Passage:
□ □ □ □ □ □ □
Service Disruption Report for January 27th, 2023
On January 27th, 2023, we were alerted to an issue on FlowFuse Cloud where a user was not able to access a newly created Node-RED Project, receiving a 404 error instead. This post examines the issue that was hit, the timeline of events and what we've done to resolve it.
We hit a limit in the AWS Load Balancer that capped how many projects could be exposed to the internet within our FlowFuse Cloud deployment. The result of this was that users could create a new Node-RED project, but they would not be able to access the editor.
We freed up capacity on the platform to allow user projects to be created without hitting the limit, whilst also asking AWS to increase the limit in question which they duly did.
However, we later discovered a second limit that was also being applied. That limit was not one AWS permits us to change.
We successfully completely deployment of a change to our platform architecture today that removes these limits from our environment.
In total, this lead to approximately 2 hours of disruptions on January 27th 2023 and again on February 8th 2023 during which newly created Node-RED projects were not accessible.
Our logs show that two users were impacted during these times.
# Technical Details
When running FlowFuse within a Kubernetes environment, each project creates a new Ingress Object configuration to tell the platform how to route HTTP traffic to that project.
Our FlowFuse Cloud deployment runs within Amazon Elastic Kubernetes Service (EKS) and uses the Application Load Balancer (ALB) service as its ingress controller.
When the FlowFuse platform creates the new Ingress Object configuration, EKS passes that to ALB to generate the necessary configuration, which, given the configuration we were using, created both a Target Group and Rule object.
With a default of limit of 100 Target Groups and Rules, that meant we had a technical limit of 100 Node-RED projects within the FlowFuse Cloud environment. Increasing the Rule limit did not solve the problem as the Target Group limit still applied.
Our initial mitigation was to delete any Node-RED projects we had created for our own internal testing. We also identified that we could safely delete any rules for suspended projects. A suspended project is one that is not actively running in the platform. The code that resumes a suspended project would recreate any ingress objects needed - so deleting the rule whilst suspended would not have any impact on the project.
This gave us a small amount of headroom on the platform which crucially meant we had time to develop a longer term solution.
There were two possible routes we could take to resolve this issue:
Investigate how to reuse existing Target Groups rather than create one for each project
Our intial research was inconclusive on how to achieve this. The AWS docs weren't clear enough to give us a definitive answer we felt comfortable to invest our time in.
□ □ □ □ □ □ □
What is being asked: According to the service disruption report, what error did a user receive instead of being able to access a newly created Node-RED project?

Information provided:
□ □ □ □ □ □ □
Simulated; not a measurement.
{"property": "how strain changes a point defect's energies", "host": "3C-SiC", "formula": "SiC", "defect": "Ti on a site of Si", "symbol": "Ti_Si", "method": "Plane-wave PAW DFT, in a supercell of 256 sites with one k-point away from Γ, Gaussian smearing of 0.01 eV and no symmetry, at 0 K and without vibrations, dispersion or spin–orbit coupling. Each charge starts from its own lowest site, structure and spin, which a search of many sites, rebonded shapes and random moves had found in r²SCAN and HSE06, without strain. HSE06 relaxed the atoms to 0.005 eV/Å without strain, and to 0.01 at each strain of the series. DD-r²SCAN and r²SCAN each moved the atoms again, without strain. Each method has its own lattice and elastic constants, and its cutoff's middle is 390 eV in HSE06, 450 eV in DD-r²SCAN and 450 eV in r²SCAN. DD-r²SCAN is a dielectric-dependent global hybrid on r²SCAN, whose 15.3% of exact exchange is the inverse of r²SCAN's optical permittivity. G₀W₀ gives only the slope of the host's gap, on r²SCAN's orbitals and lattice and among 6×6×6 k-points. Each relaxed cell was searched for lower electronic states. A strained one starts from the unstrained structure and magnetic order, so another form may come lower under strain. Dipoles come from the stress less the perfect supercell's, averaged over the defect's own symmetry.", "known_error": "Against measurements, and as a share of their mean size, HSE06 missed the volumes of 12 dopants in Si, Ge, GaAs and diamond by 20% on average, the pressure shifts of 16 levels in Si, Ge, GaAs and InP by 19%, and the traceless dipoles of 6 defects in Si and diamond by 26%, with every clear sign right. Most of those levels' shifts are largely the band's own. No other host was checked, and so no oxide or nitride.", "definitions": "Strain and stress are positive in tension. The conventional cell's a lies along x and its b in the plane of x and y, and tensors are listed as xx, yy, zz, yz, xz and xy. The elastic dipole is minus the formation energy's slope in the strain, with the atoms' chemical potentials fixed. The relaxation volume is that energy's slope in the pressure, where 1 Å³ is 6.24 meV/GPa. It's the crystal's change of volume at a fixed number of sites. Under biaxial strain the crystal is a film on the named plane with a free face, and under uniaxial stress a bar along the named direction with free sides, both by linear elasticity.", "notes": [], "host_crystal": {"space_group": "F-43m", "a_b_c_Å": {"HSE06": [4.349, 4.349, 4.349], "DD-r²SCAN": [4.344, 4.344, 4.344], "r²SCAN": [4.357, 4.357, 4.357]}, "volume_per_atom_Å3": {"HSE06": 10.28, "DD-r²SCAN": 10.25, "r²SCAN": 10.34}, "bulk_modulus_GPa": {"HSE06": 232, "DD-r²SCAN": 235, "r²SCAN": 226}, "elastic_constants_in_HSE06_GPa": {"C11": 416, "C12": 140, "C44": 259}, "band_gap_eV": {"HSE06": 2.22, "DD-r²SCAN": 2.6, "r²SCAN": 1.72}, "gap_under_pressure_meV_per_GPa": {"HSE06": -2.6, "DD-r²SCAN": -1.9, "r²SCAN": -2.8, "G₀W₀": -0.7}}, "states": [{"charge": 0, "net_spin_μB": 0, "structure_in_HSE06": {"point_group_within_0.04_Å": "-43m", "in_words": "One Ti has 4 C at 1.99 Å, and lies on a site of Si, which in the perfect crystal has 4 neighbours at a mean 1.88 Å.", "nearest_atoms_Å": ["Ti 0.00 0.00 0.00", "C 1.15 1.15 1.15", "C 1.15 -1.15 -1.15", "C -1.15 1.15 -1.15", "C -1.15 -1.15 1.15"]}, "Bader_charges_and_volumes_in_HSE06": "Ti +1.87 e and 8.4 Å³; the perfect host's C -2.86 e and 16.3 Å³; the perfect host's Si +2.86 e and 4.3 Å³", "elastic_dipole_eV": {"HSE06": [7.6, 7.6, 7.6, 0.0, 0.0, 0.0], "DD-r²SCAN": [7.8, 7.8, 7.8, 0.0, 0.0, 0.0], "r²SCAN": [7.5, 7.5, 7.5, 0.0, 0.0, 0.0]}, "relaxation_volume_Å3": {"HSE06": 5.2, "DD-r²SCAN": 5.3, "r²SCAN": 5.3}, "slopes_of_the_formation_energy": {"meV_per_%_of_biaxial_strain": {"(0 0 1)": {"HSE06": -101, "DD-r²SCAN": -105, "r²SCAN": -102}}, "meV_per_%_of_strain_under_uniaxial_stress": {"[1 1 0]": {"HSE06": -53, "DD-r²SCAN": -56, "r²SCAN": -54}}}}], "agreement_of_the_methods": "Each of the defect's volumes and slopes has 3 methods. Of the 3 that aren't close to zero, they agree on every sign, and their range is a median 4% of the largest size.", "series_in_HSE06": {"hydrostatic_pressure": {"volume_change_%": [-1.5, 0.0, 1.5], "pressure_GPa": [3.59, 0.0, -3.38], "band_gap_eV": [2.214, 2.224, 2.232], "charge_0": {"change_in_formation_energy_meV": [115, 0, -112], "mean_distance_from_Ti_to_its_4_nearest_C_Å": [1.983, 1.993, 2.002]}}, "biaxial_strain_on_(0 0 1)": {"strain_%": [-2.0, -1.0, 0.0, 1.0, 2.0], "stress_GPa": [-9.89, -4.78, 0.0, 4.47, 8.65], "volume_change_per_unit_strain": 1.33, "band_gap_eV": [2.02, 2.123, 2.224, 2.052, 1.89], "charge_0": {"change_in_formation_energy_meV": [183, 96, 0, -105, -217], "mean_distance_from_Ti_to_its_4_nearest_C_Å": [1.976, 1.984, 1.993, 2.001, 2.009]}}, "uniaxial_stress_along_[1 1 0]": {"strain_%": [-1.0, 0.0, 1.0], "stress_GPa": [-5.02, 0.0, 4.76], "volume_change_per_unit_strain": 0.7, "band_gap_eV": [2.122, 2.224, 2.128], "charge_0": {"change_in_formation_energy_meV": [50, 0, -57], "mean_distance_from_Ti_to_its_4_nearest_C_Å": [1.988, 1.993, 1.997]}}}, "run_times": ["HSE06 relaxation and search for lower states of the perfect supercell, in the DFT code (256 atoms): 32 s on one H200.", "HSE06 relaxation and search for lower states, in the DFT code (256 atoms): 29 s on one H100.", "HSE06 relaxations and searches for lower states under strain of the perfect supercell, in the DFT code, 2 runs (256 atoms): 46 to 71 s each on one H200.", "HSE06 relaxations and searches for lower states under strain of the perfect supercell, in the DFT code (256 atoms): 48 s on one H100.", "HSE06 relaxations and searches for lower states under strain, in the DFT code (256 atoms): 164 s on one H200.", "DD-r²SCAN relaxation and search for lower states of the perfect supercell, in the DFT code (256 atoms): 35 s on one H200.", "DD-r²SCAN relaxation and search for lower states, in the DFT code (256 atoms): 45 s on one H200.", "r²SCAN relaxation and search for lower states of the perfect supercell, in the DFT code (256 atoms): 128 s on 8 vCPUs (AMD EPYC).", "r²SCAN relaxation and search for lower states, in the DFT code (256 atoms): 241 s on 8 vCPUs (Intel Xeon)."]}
□ □ □ □ □ □ □
Result of this task: A 404 error.